Black and Latino Americans are only slightly more likely to use ride-hailing services than white Americans, according to a new Pew survey about the sharing economy published on Thursday.
In the survey, which included 4,787 Americans, 15% black respondents and 18% of Latino respondents said they had used ride-hailing apps like Uber and Lyft, compared to 13% of white respondents.
Taxis have a long-standing and well-known discrimination problem. “Even in our ‘post-racial society,’ one of the realities of being a brother is that hailing a cab is a nearly impossible task,” wrote one Washington Post contributor in an op-ed opposing regulations against Uber. “Uber increases the quality of life for those of us who are regularly dissed by taxi drivers,” he argued.

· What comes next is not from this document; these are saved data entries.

Relaxed structures: amorphous Co56Fe16P16Hf12

A learned potential made each cell by melting and quenching, and DFT then relaxed it at 0 K.

A cell of the glass, with its volume free (56 Co, 16 Fe, 12 Hf and 16 P atoms), relaxed in r2SCAN:
100
Lattice="10.6941 0 0 0 10.6941 0 0 0 10.6941" pbc="T T T"
Co 9.048 2.039 0.007
Hf 5.811 9.578 0.128
Fe 5.428 4.653 0.233
Fe 4.003 0.97 0.257
Hf 1.748 2.928 0.315
Co 4.951 7.198 0.534
Co 0.719 9.202 0.462
P 1.955 0.256 0.642
P 7.477 0.744 0.812
P 3.083 5.37 0.868
Co 0.853 5.311 1.252
Co 2.547 7.545 1.332
P 7.291 7.815 1.35
Co 4.396 2.977 1.361
Co 9.001 5.912 1.365
Co 6.933 3.087 1.653
Co 9.908 3.418 1.742
Co 0.045 7.401 1.884
Fe 3.681 9.629 1.869
Fe 0.091 0.967 2.082
Fe 6.629 5.781 2.108
Co 7.752 9.766 2.236
P 9.924 9.423 2.271
Hf 5.571 1.064 2.587
Co 2.765 1.343 2.561
Co 4.338 6.213 2.581
Co 8.506 1.455 2.659
Co 2.836 4.113 2.682
P 1.024 2.992 2.925
P 8.276 4.229 2.865
Fe 1.53 9.751 2.998
Fe 5.585 8.541 3.086
Fe 1.732 6.258 3.209
Co 5.406 4.08 3.336
Co 10.2 5.447 3.498
Hf 8.378 7.491 3.741
Co 3.235 8.014 3.87
Co 0.17 8.053 4.031
Co 7.234 2.644 4.281
Fe 1.388 1.195 4.481
Co 5.868 6.514 4.516
Co 6.722 10.324 4.492
Co 3.795 2.616 4.564
Hf 9.46 10.486 4.59
Hf 9.755 2.9 4.705
Co 7.738 5.133 4.684
Hf 3.826 10.387 4.758
Co 1.281 4.254 4.854
Hf 3.582 5.322 4.944
P 5.66 1.551 5.299
Fe 1.322 9.439 5.514
Co 1.233 6.7 5.571
Fe 5.874 4.045 5.794
Co 5.325 8.349 5.887
Fe 7.614 8.775 5.943
Co 9.882 5.304 6.022
P 3.176 7.894 6.13
P 9.988 8.274 6.157
Co 7.95 1.379 6.415
Co 1.971 2.671 6.396
Co 10.575 1.048 6.557
P 1.961 0.534 6.685
Co 8.055 3.843 6.672
Co 4.037 1.405 6.899
Fe 6.006 10.499 6.869
Hf 7.11 6.373 6.994
Co 4.036 3.773 7.142
Co 1.983 5.099 7.102
Co 4.482 6.133 7.2
Co 3.285 9.701 7.389
Co 8.905 10.028 7.362
Co 6.065 2.234 7.684
Co 0.139 6.608 7.739
Hf 10.506 3.351 7.807
Co 2.397 7.286 8.104
Co 8.956 7.788 8.156
Hf 0.687 9.477 8.33
Co 6.889 8.926 8.372
P 9.529 1.01 8.525
P 2.299 3.425 8.539
Co 6.137 4.395 8.525
Fe 4.687 8.304 8.477
Co 8.096 2.833 8.721
Co 8.929 5.253 8.651
Co 4.827 0.236 8.867
Co 2.403 1.105 8.877
Co 7.335 0.491 9.011
P 5.481 6.389 9.214
Co 4.276 2.705 9.302
Co 3.603 5.149 9.317
Co 1.118 5.248 9.414
Fe 7.56 6.873 9.964
Co 3.118 9.315 10.025
P 1.575 7.484 10.089
Co 0.209 0.787 10.182
Fe 10.085 6.953 10.187
Co 6.205 2.178 10.309
Hf 8.979 9.549 10.375
P 10.06 4.402 10.473
Co 7.788 4.374 10.581

A cell of the glass, with its volume free (56 Co, 16 Fe, 12 Hf and 16 P atoms), relaxed in r2SCAN:
100
Lattice="10.7086 0 0 0 10.7086 0 0 0 10.7086" pbc="T T T"
P 7.998 4.064 0.105
Co 9.492 2.553 0.182
Hf 9.94 7.671 0.309
Co 6.759 2.202 0.357
Co 4.492 2.569 0.476
Co 10.058 10.69 0.496
Hf 5.595 9.83 0.551
Co 3.846 7.393 0.676
P 8.2 9.565 0.675
Co 3.903 4.819 0.811
Fe 1.754 5.552 1.14
Co 2.122 3.108 1.351
Co 1.786 0.619 1.496
Co 6.24 4.315 1.5
Co 7.966 0.786 1.636
P 5.456 6.279 1.671
Co 7.359 7.779 1.731
Co 10.4 4.523 1.899
Co 1.516 7.807 1.909
Co 3.181 9.38 1.869
Co 4.117 0.95 2.074
Co 8.193 5.609 2.072
P 0.506 9.73 2.146
Co 8.324 3.228 2.34
Hf 10.38 1.712 2.713
Fe 6.247 1.974 2.741
Co 5.19 8.153 2.744
Co 9.894 6.937 2.759
Co 3.431 6.356 2.901
Co 9.025 9.617 2.856
Hf 4.409 3.888 3.246
Fe 6.564 10.113 3.158
Fe 2.405 1.966 3.369
Fe 1.633 4.148 3.427
Co 6.238 5.977 3.725
Co 1.197 6.313 3.652
P 4.276 9.787 3.79
Co 1.892 10.516 3.997
P 7.119 3.984 4.067
Fe 8.105 7.587 4.066
Co 0.291 8.562 4.082
Co 8.047 1.163 4.175
Hf 9.658 4.807 4.443
Co 2.786 8.176 4.351
Fe 4.339 1.196 4.458
P 8.124 9.763 4.997
Co 10.179 10.704 5.057
Co 0.847 2.423 5.185
Co 6.036 2.506 5.289
Co 3.42 5.763 5.316
Co 3.229 3.178 5.392
Hf 5.442 7.836 5.397
P 9.482 2.235 5.514
Co 6.057 10.535 5.483
P 1.286 4.531 5.707
Co 1.175 7.009 5.809
Co 3.625 10.006 5.914
P 2.089 0.875 6.013
Fe 5.686 4.97 5.959
Fe 9.781 8.035 6.135
Fe 7.951 6.25 6.155
Co 1.15 9.418 6.192
Co 8.079 3.8 6.396
Co 3.014 7.945 6.869
Hf 7.798 0.932 6.974
Fe 4.474 1.449 6.956
Co 10.254 5.792 6.996
Co 7.688 8.859 6.964
Co 0.117 0.977 7.264
Co 2.109 2.568 7.444
P 6.2 3.061 7.449
Co 4.099 4.044 7.483
Fe 2.089 5.399 7.578
Co 4.529 6.496 7.633
Hf 10.411 3.459 7.894
Co 6.716 6.864 7.98
Hf 5.373 9.636 8.013
Fe 2.341 10.305 8.083
Co 1.051 7.767 8.253
Co 8.259 5.052 8.489
Co 9.094 7.197 8.456
Hf 10.048 9.616 8.503
Co 7.771 2.77 8.934
P 3.491 2.013 9.047
P 9.408 1.306 9.095
Fe 5.619 1.385 9.183
Co 3.343 8.529 9.223
Co 0.426 5.689 9.419
Co 7.59 0.136 9.543
Hf 5.621 4.638 9.549
Co 3.242 6.028 9.487
Co 2.502 3.871 9.641
Co 7.432 8.47 9.638
P 5.313 7.518 9.669
Hf 1.142 1.414 9.917
Fe 3.466 0.14 10.349
P 1.722 7.356 10.379
Fe 7.617 6.272 10.456
P 0.488 3.866 10.604
Co 1.451 9.486 10.564

A cell of the glass, with its volume free (56 Co, 16 Fe, 12 Hf and 16 P atoms), relaxed in r2SCAN:
100
Lattice="10.6886 0 0 0 10.6886 0 0 0 10.6886" pbc="T T T"
Co 3.66 5.791 0.052
Fe 6.659 6.176 0.057
Co 0.513 8.794 0.211
Co 6.712 0.064 0.33
Co 8.578 1.949 0.384
Co 6.964 8.452 0.366
Co 6.028 2.423 0.638
Co 0.179 0.486 0.738
Co 3.527 3.426 0.745
Co 1.559 4.648 0.865
Co 4.492 9.468 0.906
P 10.517 2.697 1.049
Co 4.043 1.174 1.395
Fe 8.826 9.97 1.418
Fe 8.514 5.025 1.585
Hf 2.45 7.491 1.551
Co 10.608 6.385 1.763
Hf 5.582 4.586 1.88
Co 2.216 10.073 1.952
P 7.35 1.147 2.067
Fe 5.206 7.279 2.137
Co 1.613 2.042 2.265
P 10.604 8.707 2.288
Hf 7.906 7.486 2.578
Co 9.556 1.515 2.705
Fe 2.926 5.026 2.74
Co 6.435 9.803 2.683
Co 7.674 3.201 2.846
P 3.619 2.821 2.944
Fe 0.199 4.139 2.863
P 4.188 9.269 3.021
Co 0.52 10.558 3.443
Fe 5.498 1.745 3.494
Fe 3.03 0.628 3.803
Co 9.111 5.482 3.836
P 1.249 6.132 3.77
Fe 9.03 9.647 3.756
P 4.568 6.077 3.934
Co 6.75 5.514 3.966
Co 10.31 7.517 4.136
P 0.469 2.108 4.179
Fe 7.599 0.956 4.363
Co 5.558 7.949 4.414
Co 4.648 3.967 4.53
Fe 9.248 3.273 4.644
Hf 2.178 8.597 4.646
Co 2.203 3.294 4.754
Co 5.095 10.321 4.849
P 6.793 3.445 4.913
P 7.17 9.4 4.95
Co 9.693 0.821 5.252
Co 2.856 5.784 5.31
Co 7.959 7.291 5.376
Co 0.218 5.22 5.515
Fe 1.323 0.571 5.597
Co 3.886 1.774 5.635
Co 6.242 1.553 6.054
Co 8.263 4.887 6.072
Hf 9.859 9.037 6.208
Hf 5.605 5.984 6.343
P 3.305 10.335 6.251
Co 0.126 2.81 6.46
Fe 8.504 2.215 6.747
Co 3.764 8.106 6.716
Co 3.826 4.042 6.821
Co 1.27 7.054 6.779
Co 6.029 8.671 6.778
P 1.745 4.283 6.87
Co 7.681 10.54 6.995
Co 9.435 6.515 7.148
Co 6.53 3.709 7.184
Co 1.525 9.485 7.162
Co 4.9 0.168 7.608
Co 10.292 0.552 7.591
P 4.821 2.371 7.594
Hf 2.183 1.677 7.826
Fe 3.163 6.106 7.959
Co 7.902 8.012 8.061
Co 8.872 4.054 8.34
Fe 0.283 5.234 8.325
Co 7.342 5.793 8.383
Co 0.017 8.166 8.524
Co 5.384 7.171 8.64
Hf 6.956 1.695 8.929
Co 6.255 9.473 9.007
Co 10.159 2.23 9.162
Co 2.364 4.21 9.214
Hf 2.952 8.563 9.183
P 0.83 10.331 9.201
Hf 5.145 4.376 9.275
Hf 8.882 10.016 9.472
Co 4.03 2.037 9.595
P 4.736 0.11 9.923
Co 1.27 6.474 10.038
Hf 9.228 6.831 10.186
Fe 1.673 2.283 10.439
Co 7.591 4.064 10.399
Co 2.525 0.098 10.484
Co 10.177 4.42 10.485
P 4.822 7.597 10.676

A cell of the glass, with its volume free (56 Co, 16 Fe, 12 Hf and 16 P atoms), relaxed in r2SCAN:
100
Lattice="10.6886 0 0 0 10.6886 0 0 0 10.6886" pbc="T T T"
Co 0.326 0.897 0.088
Fe 6.506 4.38 0.062
Co 7.624 8.89 0.055
Hf 4.689 9.043 0.106
Fe 8.397 2.189 0.261
Fe 3.975 2.982 0.327
Co 10.653 3.186 0.645
Co 9.28 10.392 0.551
Co 8.365 6.491 0.751
Co 1.072 9.166 0.907
Fe 2.129 4.381 1.03
Co 6.953 0.379 1.124
Co 4.554 0.792 1.094
Fe 0.118 6.025 1.085
Co 2.594 7.023 1.445
Co 8.596 4.166 1.743
Co 4.407 5.107 1.73
P 6.69 8.177 1.794
Co 9.501 8.155 1.889
Hf 1.83 1.672 2.119
Fe 6.649 5.746 2.139
Hf 6.176 2.881 2.327
Fe 4.671 7.399 2.29
P 0.065 4.162 2.594
Co 8.083 9.72 2.748
Hf 9.38 1.675 2.781
Co 10.629 10.003 2.845
Hf 2.85 9.597 2.944
Co 5.595 9.961 2.929
Fe 0.778 7.56 2.957
Co 9.154 6.113 3.118
P 4.281 1.159 3.177
Co 3.407 3.463 3.158
Co 2.002 5.321 3.185
P 7.125 0.634 3.939
Co 6.981 7.417 3.935
P 7.35 4.811 4.076
Co 2.836 7.393 4.122
Co 0.961 3.082 4.255
Co 9.331 8.087 4.326
P 4.952 8.383 4.322
Co 9.375 4.058 4.373
Hf 4.745 5.451 4.379
Co 7.471 2.625 4.531
Co 0.709 0.625 4.553
Fe 2.794 1.617 4.837
Co 4.959 2.612 4.754
Co 9.205 10.284 4.902
Fe 0.956 8.958 5.056
Co 4.733 0.048 5.188
Co 6.854 9.537 5.245
Hf 0.392 6.139 5.382
Co 8.24 6.181 5.6
Co 9.468 1.77 5.73
Fe 2.452 4.214 5.863
Co 6.402 4.284 6.023
P 10.593 3.626 6.099
P 2.965 6.63 6.127
Fe 3.768 8.787 6.135
Co 5.766 7.266 6.178
Co 2.301 10.511 6.314
Co 1.264 2.056 6.614
Hf 6.657 1.639 6.74
P 4.482 3.381 6.684
Co 10.039 8.218 6.701
Co 0.057 10.53 6.879
Co 8.595 3.913 7.024
Co 7.753 8.244 6.967
P 8.42 10.46 7.017
Co 3.981 1.293 7.114
Co 4.359 5.405 7.173
Co 1.709 8.307 7.378
P 9.308 6.109 7.503
Co 5.553 9.818 7.522
Co 0.334 4.613 7.888
Co 2.232 6.089 8.062
Hf 6.643 5.639 8.165
Fe 2.62 3.535 8.347
Co 4.388 7.636 8.393
Co 3.294 9.8 8.436
Hf 9.842 1.762 8.5
Fe 1.973 1.054 8.558
Co 7.475 3.057 8.849
Co 5.038 3.355 8.805
Co 0.132 7.071 8.84
Co 9.16 9.531 8.818
P 6.5 8.371 8.911
Co 8.374 7.242 9.113
Fe 0.756 9.749 9.079
Co 7.406 0.435 9.301
Co 4.804 0.716 9.253
Hf 9.219 4.705 9.805
P 1.208 5.337 9.832
Fe 2.24 7.881 9.896
Hf 3.956 5.598 9.958
P 1.827 2.463 10.298
P 6.083 2.037 10.446
Co 6.165 6.785 10.539
P 9.905 8.158 10.462
Co 2.622 0.007 10.669

Relaxed structures: amorphous Si82Na10B8 oxide

A learned potential made each cell by melting and quenching, and DFT then relaxed it at 0 K.

A cell of the glass, with its volume free (B2Na4O63Si29), relaxed in r2SCAN+rVV10:
98
Lattice="10.8554 0 0 0 10.8554 0 0 0 10.8554" pbc="T T T"
O 10.018 2.321 0.232
O 10.03 5.66 0.241
O 8.419 9.107 0.215
O 1.793 9.53 0.178
Si 3.34 9.995 0.348
O 4.702 4.109 0.649
O 6.184 8.236 1.14
Na 6.312 1.948 1.157
Na 6.442 5.794 1.26
Si 7.757 8.563 1.609
O 10.682 7.6 1.672
Si 9.93 2.084 1.83
Si 9.755 6.115 1.836
O 3.885 10.499 1.758
O 10.431 0.533 1.961
O 8.376 7.176 2.121
O 2.583 4.145 2.18
O 8.652 4.86 2.196
O 4.381 2.186 2.341
O 8.402 2.326 2.387
O 2.326 7.294 2.449
Si 4.353 3.986 2.475
O 4.555 5.813 2.536
O 0.149 2.953 2.634
O 6.233 3.849 2.579
O 0.205 5.455 2.667
O 7.655 9.728 2.735
Si 3.671 0.85 2.849
Si 0.884 7.948 2.815
O 2.079 1.079 2.969
Si 7.778 3.768 2.994
Si 1.17 4.177 2.974
O 1.147 9.532 2.985
Si 0.72 0.212 3.059
Si 3.65 6.879 3.319
O 4.299 8.307 3.755
O 4.267 0.131 4.201
O 4.168 3.894 4.214
O 0.333 7.55 4.318
O 10.846 0.629 4.429
Si 7.688 9.704 4.361
O 8.013 3.864 4.601
O 1.544 4.186 4.579
O 3.131 6.259 4.74
O 8.757 8.59 4.798
Si 4.651 9.509 4.767
O 8.213 0.233 5.003
O 6.243 9.392 5.001
Si 3.045 4.64 5.087
Si 9.868 7.539 5.247
O 9.14 6.121 5.337
Si 8.605 4.688 5.852
Si 0.365 0.67 5.969
Na 1.985 7.712 6.073
O 1.624 10.525 6.136
O 3.841 9.314 6.203
B 8.55 0.231 6.335
O 0.869 2.081 6.535
O 9.857 3.903 6.47
O 3.17 4.576 6.707
O 10.509 8.006 6.673
O 9.858 0.22 6.755
O 7.469 4.912 7.012
Si 2.898 10.304 7.106
O 7.541 0.193 7.254
Si 0.077 3.185 7.419
O 3.766 0.72 7.588
O 1.81 6.655 7.934
Si 2.33 5.181 8.003
O 7.014 2.577 8.064
O 1.103 4.111 8.2
Si 10.111 7.765 8.206
Si 7.095 4.147 8.393
O 8.666 8.545 8.417
O 2.2 9.674 8.428
O 10.075 2.389 8.515
O 9.851 6.205 8.537
Si 7.233 1.064 8.566
Si 4.308 1.136 9.061
O 5.768 4.698 9.129
O 5.846 0.648 9.292
O 4.164 2.694 9.279
O 3.189 5.065 9.429
O 0.176 8.415 9.361
O 8.303 4.29 9.49
O 0.161 0.224 9.634
O 6.248 8.694 9.636
Si 1.058 9.743 9.593
O 8.376 0.865 9.696
Si 9.916 1.416 9.759
Si 9.049 5.665 9.84
Si 7.824 8.324 9.762
Si 4.43 4.155 9.929
O 7.836 6.727 10.131
O 3.47 0.404 10.212
Na 1.559 6.632 10.618
B 5.549 8.548 10.808
O 4.2 8.698 10.774

A cell of the glass, with its volume free (B3Na3O64Si29), relaxed in r2SCAN+rVV10:
99
Lattice="11.4085 0 0 0 11.4085 0 0 0 11.4085" pbc="T T T"
O 4.021 1.529 0.148
O 10.584 2.202 0.169
O 3.118 8.165 0.163
O 7.952 2.171 0.254
Si 6.984 0.929 0.526
O 1.615 1.357 0.463
O 11.167 11.014 0.485
O 1.172 6.487 0.726
O 3.1 10.58 1.006
O 7.843 11.021 0.998
Si 2.966 0.789 1.122
Si 6.747 5.211 1.224
O 5.256 9.129 1.228
Si 6.585 8.236 1.346
Si 3.644 9.11 1.359
O 8.345 5.243 1.499
O 6.206 6.695 1.651
O 0.56 8.857 1.707
O 6.046 1.374 1.771
Si 0.501 7.267 1.996
Si 11.358 10.342 1.958
O 5.975 4.077 2.078
O 10.401 6.753 2.232
Si 8.274 10.335 2.434
O 10.587 4.16 2.453
Si 9.557 5.4 2.545
O 7.493 8.919 2.514
O 9.848 10.046 2.468
O 3.056 1.128 2.681
Si 6.176 2.632 2.782
O 3.256 8.512 2.826
O 0.826 11.226 2.95
O 10.045 1.7 3.334
O 1.419 7.027 3.323
O 1.06 2.487 3.423
O 7.666 2.629 3.414
Si 10.984 3.022 3.541
O 7.955 11.39 3.607
Si 1.758 1.003 3.707
B 2.567 7.694 3.691
Si 8.593 1.43 3.965
O 5.139 2.375 3.985
O 8.962 5.484 4.073
O 10.693 3.758 5.002
O 3.005 7.504 4.984
O 1.996 0.73 5.215
Si 9.661 4.938 5.431
O 8.736 1.546 5.537
Si 4.964 2.885 5.484
O 3.702 3.907 5.52
O 6.302 3.67 5.943
O 10.378 6.191 6.187
Si 2.287 7.082 6.376
O 1.875 5.47 6.522
O 0.904 7.932 6.501
O 4.716 1.738 6.623
O 8.678 4.396 6.602
O 9.744 8.763 6.749
Si 2.929 4.277 6.884
Si 10.807 7.554 6.928
Si 8.714 1.123 7.077
Na 1.053 0.936 7.155
Si 7.335 3.664 7.185
O 8.227 10.973 7.175
O 2.585 2.835 7.649
O 3.306 7.405 7.615
O 10.229 1.204 7.658
O 7.648 2.167 7.713
Si 9.105 9.801 7.852
Si 3.947 1.946 8.03
O 3.943 4.929 7.961
O 6.727 4.55 8.366
Na 9.857 5.109 8.534
O 10.773 7.181 8.528
Si 3.852 6.34 8.736
O 10.305 10.443 8.73
O 8.146 8.992 8.906
B 10.384 0.528 8.963
O 3.77 0.575 8.951
O 4.888 2.618 9.227
O 5.342 6.589 9.319
O 7.98 6.439 9.532
O 0.262 0.827 9.58
Si 6.599 5.559 9.584
B 11.009 7.801 9.746
O 9.255 0.906 9.828
O 9.15 3.683 9.817
O 2.741 6.234 9.922
Si 8.326 7.897 10.081
O 0.86 8.088 10.129
Si 4.737 1.26 10.156
O 6.127 0.535 10.596
Si 9.23 2.375 10.64
O 9.91 8.011 10.557
Si 1.985 7.234 10.943
Na 9.329 10.325 10.863
O 6.434 4.954 11.066
Si 0.217 1.033 11.199
O 7.448 8.307 11.363

A cell of the glass, with its volume free (B4Na4O66Si29), relaxed in r2SCAN+rVV10:
103
Lattice="11.3206 0 0 0 11.3206 0 0 0 11.3206" pbc="T T T"
O 5.366 8.399 0.022
O 9.789 1.653 0.113
O 4.789 1.823 0.178
O 7.459 2.064 0.237
O 0.71 6.462 0.202
Si 5.861 6.843 0.186
Si 10.75 5.617 0.471
O 9.472 8.611 0.52
O 4.465 10.785 0.47
Si 10.925 9.327 0.816
B 4.32 0.762 0.904
Si 5.526 9.691 0.999
O 6.966 10.481 1.049
O 11.055 4.131 1.064
Si 8.559 7.376 1.157
O 10.71 10.842 1.327
O 9.605 6.215 1.506
Si 10.005 0.947 1.557
O 5.397 6.215 1.622
O 1.886 2.78 1.821
O 0.332 8.55 2.044
O 3.709 0.971 2.081
Si 0.39 3.279 2.22
O 8.633 0.765 2.376
O 7.581 7.703 2.38
O 10.859 1.937 2.48
O 5.36 9.154 2.516
Si 7.452 11.046 2.53
Si 2.703 1.908 2.907
B 1.228 8.573 3.056
Si 5.738 5.932 3.211
O 2.069 9.638 3.244
O 6.163 0.365 3.314
O 6.976 4.885 3.301
O 7.917 9.778 3.441
Si 6.616 8.646 3.493
O 0.594 4.047 3.639
O 1.797 0.882 3.782
O 4.41 5.271 3.888
O 1.306 7.502 3.938
O 3.409 2.878 3.959
O 9.443 4.393 4.231
O 6.008 7.245 4.153
Si 2.336 10.787 4.351
Si 7.874 4.379 4.558
O 3.899 10.957 4.697
Si 5.51 11.079 4.699
O 7.531 2.816 4.872
Si 3.971 4.066 4.863
Si 10.916 4.34 4.869
O 6.101 9.577 4.965
Si 0.678 7.21 5.387
O 11.235 5.809 5.47
O 5.179 3.438 5.696
O 11.013 8.466 5.749
O 1.515 10.416 5.701
O 5.919 0.859 5.833
O 7.531 5.354 5.799
Si 6.383 2.409 5.93
Na 8.49 9.342 5.856
O 11.097 3.242 6.043
O 2.982 4.589 6.054
Si 0.252 9.813 6.496
O 10.253 10.724 6.536
O 1.743 7.24 6.636
Na 5.518 8.151 6.631
O 7.713 7.647 7.235
Si 7.64 6.062 7.265
O 6.885 2.781 7.426
O 8.357 0.708 7.499
Si 0.226 2.818 7.555
Si 2.827 4.176 7.628
O 1.87 2.866 7.681
Si 9.853 0.177 7.965
O 10.983 1.38 7.966
O 8.868 5.312 8
O 0.703 9.577 8.033
O 6.28 5.608 8.094
Si 1.374 6.77 8.156
O 4.766 9.608 8.204
Si 7.546 1.722 8.441
O 11.11 6.593 8.393
O 4.199 4.066 8.48
O 2.133 5.391 8.452
O 11.022 3.945 8.573
Si 10.204 5.294 8.868
B 3.805 9.96 8.88
Si 5.435 4.839 9.21
O 2.017 7.799 9.248
O 9.707 10.577 9.213
O 6.317 1.173 9.381
Na 8.516 8.719 9.374
O 8.621 2.359 9.496
Si 1.372 9.288 9.463
O 2.723 10.264 9.541
O 6.096 3.71 10.142
O 5.04 6.01 10.339
O 9.854 5.385 10.423
Si 6.108 2.178 10.658
B 8.644 2.042 10.843
O 0.543 9.403 10.807
Na 2.704 6.124 10.891
O 7.48 6.91 11.281

A cell of the glass, with its volume free (B2Na4O65Si30), relaxed in r2SCAN+rVV10:
101
Lattice="11.4501 0 0 0 11.4501 0 0 0 11.4501" pbc="T T T"
Si 9.959 7.376 0.123
O 10.229 5.865 0.586
O 4.988 10.095 0.583
O 3.244 1.029 0.865
Si 9.529 4.439 0.925
O 0.698 0.382 1.058
O 9.796 8.32 1.425
O 3.231 3.77 1.497
O 10.546 3.401 1.648
Si 2.178 0.232 1.801
O 3.896 7.929 1.759
Si 4.209 9.569 1.813
O 2.663 10.172 1.967
O 8.417 4.801 2.079
O 7.548 7.728 2.792
Si 2.603 4.265 2.884
Si 9.141 8.075 2.877
O 2.658 5.892 2.974
Si 3.843 6.991 3.06
O 1.996 0.942 3.24
Si 11.013 3.309 3.2
O 1.05 3.962 3.219
O 5.304 6.268 3.239
O 4.926 9.82 3.307
O 9.824 6.676 3.454
Si 8.913 5.312 3.556
O 11.039 1.812 3.766
O 9.425 9.318 3.82
Si 6.629 6.943 3.895
O 3.52 3.578 4.006
O 9.968 4.199 4.113
O 0.184 10.667 4.114
Si 0.709 0.722 4.21
O 7.604 5.728 4.445
O 3.562 7.919 4.383
Na 0.651 6.676 4.552
Si 4.77 8.998 4.69
Si 10.579 9.692 4.929
O 6.104 8.057 4.974
Si 3.766 3.867 5.559
O 11.192 8.418 5.602
O 1.156 1.03 5.727
O 5.256 3.386 5.905
O 3.533 5.438 5.875
O 4.467 9.956 5.945
O 9.793 10.718 5.932
O 9.552 1.878 6.514
O 2.725 3.037 6.473
O 7.7 3.302 6.684
O 1.002 5.692 6.726
Si 2.119 1.608 6.862
Si 2.508 6.039 6.994
Si 9.675 0.356 7.064
Si 6.228 3.763 7.121
O 3.323 0.571 7.153
B 8.833 2.795 7.239
O 2.776 7.65 7.192
O 6.175 5.387 7.285
Na 10.668 6.986 7.285
Si 4.298 10.747 7.339
O 8.337 0.107 7.923
O 5.768 11.101 7.908
O 10.959 0.302 8.059
O 1.183 1.98 8.166
O 7.528 7.524 8.313
O 3.061 5.408 8.448
O 3.612 9.769 8.45
O 5.713 3.006 8.471
O 9.236 3.136 8.493
Si 2.561 8.544 8.516
Na 0.694 4.328 8.602
Si 6.683 6.16 8.608
B 0.144 1.288 8.748
O 9.81 8.903 8.746
O 1.027 9.017 8.693
Si 7.082 11.264 8.848
O 10.212 5.489 9.072
Si 8.334 8.502 9.337
O 7.567 5.09 9.406
O 5.348 6.623 9.432
Si 9.089 4.465 9.472
Si 11.181 9.066 9.648
O 7.38 9.816 9.58
Si 3.778 6.213 9.66
O 4.345 1.052 9.771
Si 5.593 2.106 9.815
O 3.032 7.658 9.818
O 6.862 1.078 9.863
O 11.295 1.507 10.087
O 1.947 0.136 10.239
Na 5.166 8.98 10.272
O 2.667 2.821 10.582
O 11.057 10.388 10.551
Si 3.059 1.214 10.715
O 8.59 7.679 10.71
O 11.235 7.836 10.69
Si 0.452 0.244 10.927
O 9.054 3.814 10.985
O 3.661 5.305 10.97
O 5.21 3.115 11.066
Si 3.724 3.757 11.42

Even so, some have argued that the ride-hailing system can facilitate discrimination, by, for instance, allowing drivers to rate passengers, which can be influenced by implicit bias (or explicit racism, for that matter). Uber and Lyft drivers can also reject passengers for any reason, including their name or the neighborhood in which they live. One analysis found that Uber seems to offer better service in areas with more white people.
Fifty-four percent of ride-hailing users in the Pew study said they felt that ride-hailing is a good option for people who have trouble getting taxis to pick them up based on their race or appearance (9% said they didn’t agree with this statement and 37% said they weren’t sure). And about half of ride-hailing users agreed that the services visit neighborhoods that taxis don’t frequent.